L21-Reinforcement Learning

2025-04-18 697 words 4 minutes

Contents

Reinforcement Learning

So far, we have discussed supervised learning, and a little bit unsupervised learning (in UCB-data100 😉)

What is Reinforcement Learning

at time $t$, env $\rightarrow^{state}$ agent $\rightarrow^{action}$ env $\rightarrow^{reward}$ agent, then env changed, agent learned, then repeated.

state can be partial -> noisy
reward can be delayed, implicit and sparse -> noisy
AND Nondifferentiable 😲
Nonstationary environment, change over time 😎

Generative Adversarial Networks (GANs) somehow is a part of Reinforcement Learning.

MDP (Markov Decision Process)

formalization of reinforcement learning problem: tuple $(S, A, P, R, \gamma)$ Agent wanna find a policy $\pi$ that maximizes the expected reward over time

$S$ : set of states
$A$ : set of actions
$P(s’|s,a)$ : state transition probability
$R(s,a,s’)$ : reward function
$\gamma$ : discount factor(tradeoff between immediate and future reward)

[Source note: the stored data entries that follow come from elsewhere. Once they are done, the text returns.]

Computed values

DFT-PBEsol gives AlGa2YAs4 (space group Pm) a formation energy of -0.40 eV/atom.

DFT-r2SCAN gives ordered SnSe0.5Te0.5 (space group P4/mmm) a formation energy of -0.30 eV/atom.

DFT-PBE predicts that MoW2C2Si (space group Amm2) has a formation energy of -0.03 eV/atom.

DFT-PBE gives Ni2Co2RhC2 (space group Pbam) a formation energy of 0.25 eV/atom.

SevenNet-0 (machine-learned potential) predicts that MgO (space group Fm-3m) (remark: doubtful: it includes the strain energy of another functional's geometry) has a formation energy of -2.72 eV/atom. In the lab, it shows a formation enthalpy of -143.84 kcal/mol (fcc, 298 K).

DFT-r2SCAN gives MoW2NbTe8 (space group P-6m2) (remark: doubtful: it includes the strain energy of another functional's geometry) a formation energy of -0.24 eV/atom.

MACE-MPA-0 (machine-learned potential) gives Rh2LiSi2 (space group P4/mbm) a formation energy of -0.76 eV/atom.

PET-OMAD-S (machine-learned potential) gives Nb3ZrSi4 (space group Pmm2) a formation energy of -0.47 eV/atom.

DFT-PBEsol predicts that Cu2Li (space group I4/mmm) (remark: doubtful: it includes the strain energy of another functional's geometry) has a formation energy of 0.06 eV/atom.

SevenNet-0 (machine-learned potential) predicts that VHI (space group P6_3/mmc) has a formation energy of -0.04 eV/atom.

PW91 gives Mo2W2S3Se5 (space group P3m1) (remark: doubtful: it includes the strain energy of another functional's geometry) a formation energy of -0.70 eV/atom.

DFT-PBEsol predicts that HfZrSr2O6 (space group I4/m) has a formation energy of -3.44 eV/atom.

DFT-PBEsol gives TaGe (space group F-43m) a formation energy of 1.11 eV/atom.

DFT (LDA) predicts that Ni2Ge (space group P63/mmc) has a formation energy of -0.29 eV/atom. In the lab, Ni2Ge (Pnma) shows a formation enthalpy of -111 kJ/mol, or -0.383 eV/atom.

SevenNet-0+D3(BJ) (machine-learned potential) gives ordered Cd0.2Hg0.8Se (space group I-4m2) a formation energy of -0.26 eV/atom.

DFT-PBE gives ZrNa2CaS4 (space group Pc) (remark: doubtful: it includes the strain energy of another functional's geometry) a formation energy of -1.55 eV/atom.

rev-vdW-DF2 gives Sn3CuO4 (space group P4mm) a formation energy of -1.21 eV/atom.

PET-OMat-S (machine-learned potential) gives Zn3CdMgTe5 (space group R3m) a formation energy of -0.54 eV/atom.

DFT-r2SCAN gives FeRuNb2 (space group P4/mmm) (remark: doubtful: it includes the strain energy of another functional's geometry) a formation energy of -0.14 eV/atom.

WC gives HgBa2GeO5 (space group Pmm2) (remark: doubtful: it includes the strain energy of another functional's geometry) a formation energy of -1.73 eV/atom.

MACE-MPA-0 (machine-learned potential) predicts that ordered Hf0.5Zr0.5O2 (space group R-3m) has a formation energy of -3.56 eV/atom.

DFT-r2SCAN predicts that WMoSe4 (space group P-6m2) (remark: doubtful: it includes the strain energy of another functional's geometry) has a formation energy of -0.68 eV/atom.

MACE-MPA-0+D3(BJ) (machine-learned potential) gives Ti2ZrBa3O9 (space group Amm2) a formation energy of -3.36 eV/atom.

DFT-PBE predicts that Ru3NbZr2Si3 (space group Amm2) (remark: doubtful: it includes the strain energy of another functional's geometry) has a formation energy of -0.82 eV/atom.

How good is a policy $\pi$?

Value function $V_{\pi}(s)$ : expected reward starting from state $s$ under policy $\pi$

$$ V^{\pi}(s) = \mathbb{E}[\sum_{t \geq 0}\gamma^tr_t | s_0=s, \pi] $$

Q function $Q_{\pi}(s,a)$ : expected reward starting from state $s$ and taking action $a$ under policy $\pi$

$$ Q^{\pi}(s,a) = \mathbb{E}[\sum_{t \geq 0}\gamma^tr_t | s_0=s, a_0=a, \pi] $$

$$ Q^*(s,a) = \max_{\pi} \mathbb{E}[\sum_{t \geq 0}\gamma^tr_t | s_0=s, a_0=a, \pi] $$

易推出

$$ \pi^*(s) = argmax_{a’}Q(s,a’) $$

bellman equation

Q-star satisfies the Bellman equation:

$$ Q^*(s,a)=\mathbb{E}[R(s,a)+\gamma\max_{a’}Q^*(s’,a’)] $$

$R(s,a)$ : immediate reward
$\gamma \max_{a’}Q^*(s’,a’)$ : expected future reward

if a function $V$ satisfies the Bellman equation, then it must be a Q-star if using Bellman equation to update from random to infinite, we will converge to $Q^*$ We can use DL to learn to approximate Q-star: DQL(Deep Q-learning)

Q-learning

Q-learning is a simple and effective algorithm for learning Q-functions.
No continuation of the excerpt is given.